12/17/2025 | Press release | Distributed by Public on 12/17/2025 09:09

Making artificial intelligence trustworthy and ethical

Making artificial intelligence trustworthy and ethical

Article by Beth Miller Photo illustration by Jeffrey C. Chase | Photos by Maria Errico December 17, 2025

Data Science Symposium explores collaborative development of AI

No one expects a keyboard, a hammer or a scalpel to have built-in ethical standards that guide its work.
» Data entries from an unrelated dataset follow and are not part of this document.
Al 7.086 3.719 1.524
Al 16.238 3.718 1.517
Al 10.112 3.793 1.476
Al 13.195 3.79 1.47
Al 36.697 3.073 1.636
Al 39.597 3.172 1.621
Al 42.499 3.298 1.605
Al 1.188 3.435 1.587
Al 22.164 3.411 1.589
Al 4.118 3.578 1.564
Al 19.221 3.568 1.561
Al 30.992 10.008 1.591
Al 33.796 9.988 1.591
Al 36.602 10.023 1.591
Al 39.405 10.11 1.591
Al 25.406 10.202 1.598
Al 42.198 10.234 1.595
Al 0.751 10.38 1.605
Al 22.637 10.352 1.61
Al 3.505 10.539 1.625
Al 19.889 10.521 1.634
Al 41.995 17.297 1.618
Al 0.529 17.454 1.637
Al 3.306 17.599 1.646
Al 6.101 17.719 1.649
Al 17.312 17.719 1.646
Al 8.904 17.8 1.65
Al 11.71 17.828 1.65
Al 14.514 17.8 1.649
Al 6.241 10.697 1.658
Al 17.155 10.689 1.668
Al 8.977 10.79 1.696
Al 11.7 10.8 1.716
Al 14.421 10.78 1.704
Al 11.655 6.036 2.095
Al 8.524 6.027 2.199
Al 14.783 6.018 2.173
Al 5.454 5.922 2.335
Al 17.883 5.912 2.322
Al 32.364 5.342 2.441
Al 29.497 5.393 2.436
Al 35.23 5.352 2.439
Al 38.097 5.42 2.431
Al 26.625 5.492 2.425
Al 40.967 5.527 2.42
Al 23.745 5.62 2.411
Al 43.842 5.652 2.407
Al 2.512 5.784 2.388
Al 20.845 5.761 2.386
Al 37.968 12.394 2.403
Al 40.745 12.508 2.413
Al 43.51 12.657 2.426
Al 2.047 12.819 2.445
Al 21.346 12.799 2.448
Al 40.5 19.578 2.42
Al 1.468 26.739 2.443
Al 4.394 26.88 2.424
Al 19.069 26.879 2.423
Al 7.321 27.003 2.404
Al 16.133 27.007 2.401
Al 4.802 12.976 2.467
Al 18.598 12.964 2.473
Al 7.563 13.094 2.491
Al 10.326 13.146 2.512
Al 13.083 13.143 2.515
Al 15.841 13.085 2.497
Al 43.249 19.729 2.456
Al 1.818 19.867 2.466
Al 4.633 19.992 2.464
Al 7.463 20.091 2.46
Al 10.297 20.148 2.455
Al 13.13 20.15 2.454
Al 15.961 20.096 2.456
Al 39.82 26.451 2.488
Al 42.76 26.595 2.463
Al 1.297 1.166 3.244
Al 4.233 1.311 3.221
Al 19.095 1.305 3.219
Al 7.181 1.444 3.191
Al 16.135 1.446 3.186
Al 10.153 1.526 3.166
Al 13.155 1.528 3.164
Al 30.964 7.679 3.245
Al 33.797 7.66 3.245
Al 36.631 7.697 3.241
Al 28.135 7.753 3.241
Al 39.463 7.782 3.236
Al 25.316 7.866 3.239
Al 42.284 7.9 3.233
Al 0.865 8.034 3.237
Al 22.517 8.003 3.244
Al 39.321 14.789 3.223
Al 42.077 14.936 3.246
Al 39.665 0.886 3.283
Al 42.591 1.023 3.263
Al 3.632 8.179 3.261
Al 19.757 8.16 3.271
Al 6.349 8.34 3.325
Al 17.047 8.333 3.343
Al 0.611 15.098 3.266
Al 3.373 15.255 3.282
Al 6.145 15.385 3.292
Al 17.263 15.379 3.293
Al 8.927 15.467 3.3
Al 11.709 15.494 3.305
Al 14.488 15.464 3.302
Al 41.551 21.98 3.324
Al 0.233 22.114 3.297
Al 3.112 22.243 3.283
Al 5.983 22.359 3.272
Al 8.851 22.444 3.263
Al 14.583 22.448 3.261
Al 17.453 22.364 3.269
Al 11.717 22.477 3.258
Al 9.027 8.428 3.433
Al 11.697 8.394 3.499
Al 14.37 8.41 3.452
Al 11.652 3.796 3.923
Al 2.65 3.506 4.036
Al 20.697 3.488 4.035
Al 17.735 3.647 4
Al 5.596 3.651 4.005
Al 8.59 3.769 3.958
Al 14.726 3.768 3.95
Al 32.394 9.991 4.05
Al 35.199 9.999 4.049
Al 38.005 10.061 4.05
Al 35.247 3.042 4.1
Al 38.147 3.118 4.088
Al 41.047 3.233 4.072
Al 43.952 3.366 4.055
Al 40.803 10.168 4.051
Al 24.019 10.274 4.062
Al 43.587 10.305 4.057
Al 21.261 10.434 4.079
Al 2.13 10.458 4.072
Al 4.874 10.62 4.099
Al 18.521 10.609 4.109
Al 15.787 10.747 4.146
Al 7.609 10.757 4.136
Al 40.625 17.216 4.063
Al 43.371 17.377 4.088
Al 1.915 17.529 4.102
Al 4.702 17.663 4.107
Al 7.502 17.765 4.108
Al 10.307 17.821 4.109
Al 13.113 17.821 4.108
Al 15.914 17.766 4.107
Al 42.873 24.327 4.119
Al 1.567 24.467 4.101
Al 4.472 24.598 4.084
Al 7.372 24.71 4.068
Al 16.072 24.715 4.065
Al 10.271 24.779 4.057
Al 13.17 24.782 4.056
Al 10.341 10.801 4.169
Al 13.059 10.794 4.173
Al 10.096 6.039 4.586
Al 13.213 6.032 4.57
Al 6.968 5.985 4.738
Al 16.353 5.978 4.715
Al 19.376 5.836 4.822
Al 3.973 5.853 4.828
Al 11.724 27.094 4.846
Al 33.797 5.339 4.899
Al 28.062 5.438 4.89
Al 30.931 5.361 4.898
Al 36.663 5.38 4.894
Al 39.532 5.47 4.885
Al 25.187 5.554 4.878
Al 42.403 5.588 4.873
Al 1.063 5.718 4.858
Al 22.299 5.689 4.859
Al 36.577 12.356 4.858
Al 39.358 12.445 4.867
Al 42.129 12.58 4.878
Al 0.669 12.738 4.894
Al 3.424 12.899 4.914
Al 19.973 12.884 4.919
Al 6.181 13.042 4.938
Al 17.221 13.032 4.944
Al 41.868 19.656 4.902
Al 0.419 19.799 4.922
Al 3.223 19.931 4.925
Al 6.047 20.046 4.921
Al 17.374 20.05 4.917
Al 8.88 20.126 4.916
Al 14.546 20.129 4.914
Al 11.713 20.156 4.913
Al 41.292 26.522 4.933
Al 44.226 26.667 4.911
Al 2.931 26.811 4.892
Al 5.857 26.946 4.872
Al 17.601 26.947 4.871
Al 8.787 27.05 4.854
Al 14.664 27.054 4.852
Al 8.945 13.128 4.961
Al 14.462 13.121 4.967
Al 11.705 13.151 4.976
Al 8.663 1.494 5.635
Al 11.652 1.538 5.621
Al 14.649 1.497 5.631
Al 41.128 0.952 5.732
Al 44.054 1.094 5.713
Al 2.763 1.239 5.692
Al 20.571 1.227 5.692
Al 5.705 1.381 5.666
Al 17.616 1.38 5.662
Al 29.549 7.71 5.702
Al 32.38 7.662 5.704
Al 35.214 7.672 5.702
Al 38.047 7.735 5.698
Al 26.724 7.805 5.698
Al 40.875 7.838 5.693
Al 23.913 7.932 5.698
Al 43.688 7.966 5.693
Al 2.254 8.104 5.704
Al 21.132 8.079 5.712
Al 4.997 8.258 5.745
Al 40.7 14.858 5.694
Al 43.454 15.017 5.716
Al 1.99 15.178 5.734
Al 4.758 15.325 5.746
Al 18.647 15.317 5.747
Al 1.674 22.179 5.749
Al 4.548 22.304 5.736
Al 7.418 22.407 5.726
Al 16.018 22.412 5.723
Al 10.284 22.468 5.719
Al 13.15 22.47 5.718
Al 38.201 0.826 5.752
Al 18.395 8.247 5.759
Al 7.69 8.405 5.835
Al 7.536 15.433 5.756
Al 15.876 15.428 5.757
Al 10.318 15.488 5.762
Al 13.099 15.486 5.763
Al 43.008 22.048 5.767
Al 10.361 8.413 5.937
Al 13.035 8.397 5.948
Al 15.707 8.394 5.856
Al 7.086 3.719 6.442
Al 16.238 3.718 6.435
Al 10.112 3.792 6.393
Al 13.195 3.789 6.388
Al 39.597 3.172 6.539
Al 42.499 3.298 6.522
Al 1.188 3.435 6.505
Al 22.164 3.411 6.507
Al 4.118 3.578 6.481
Al 19.221 3.568 6.479
Al 30.992 10.008 6.509
Al 33.796 9.988 6.508
Al 36.602 10.023 6.508
Al 39.405 10.11 6.509
Al 25.406 10.202 6.516
Al 42.198 10.234 6.512
Al 0.751 10.38 6.522
Al 22.637 10.352 6.528
Al 3.505 10.539 6.543
Al 41.995 17.297 6.536
Al 5.922 24.658 6.534
Al 17.525 24.662 6.532
Al 8.822 24.752 6.52
Al 11.72 24.79 6.514
Al 14.621 24.756 6.518
Al 36.697 3.073 6.554
Al 19.889 10.521 6.552
Al 6.241 10.697 6.576
Al 17.155 10.689 6.586
Al 8.977 10.79 6.614
Al 11.7 10.8 6.634
Al 14.421 10.78 6.622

Only the users of such tools can chart those paths.

But artificial intelligence (AI) - the term given to the powerful computational tools that can capture enormous amounts of data, sort it out, learn from that data, apply it to problems, evaluate environments, make rapid decisions, create new imagery and written works, detect anomalies, solve problems and determine whether to accelerate or hit the brakes - is a whole 'nother tool.

It is, in fact, an amalgamation of data, tools, technologies, information and analytical processes, all connected in powerful and often undisclosed ways.

As its use expands and finds new applications around the world, the race to harness, steer and perhaps even master AI technology has been unfolding at breakneck speed. There is pervasive, consistent pressure to do more with it - as soon as possible.

At a recent symposium organized by the Data Science Institute at the University of Delaware, though, keynote speaker Katie Shilton made the case for a significant change in pace.

"We're in an era of 'hurry up and adopt,'" said Shilton, professor in the University of Maryland's College of Information and Institute for Advanced Computer Studies. "But we have to figure out how to support students and how this challenges fundamental science. We don't have to adopt fast."

Shilton's keynote was titled "No AI Without Us: Putting Co-Development at the Center of Ethical Data Science and AI." Co-development and participatory AI - the intentional inclusion of diverse voices and collaborators during the development of AI systems - were central concepts discussed. Shilton's Ethics and Values in Design Lab and the multi-university work of the Institute for Trustworthy AI in Law and Society (TRAILS), one of the National AI Institutes, are among the collaborative efforts working on these problems.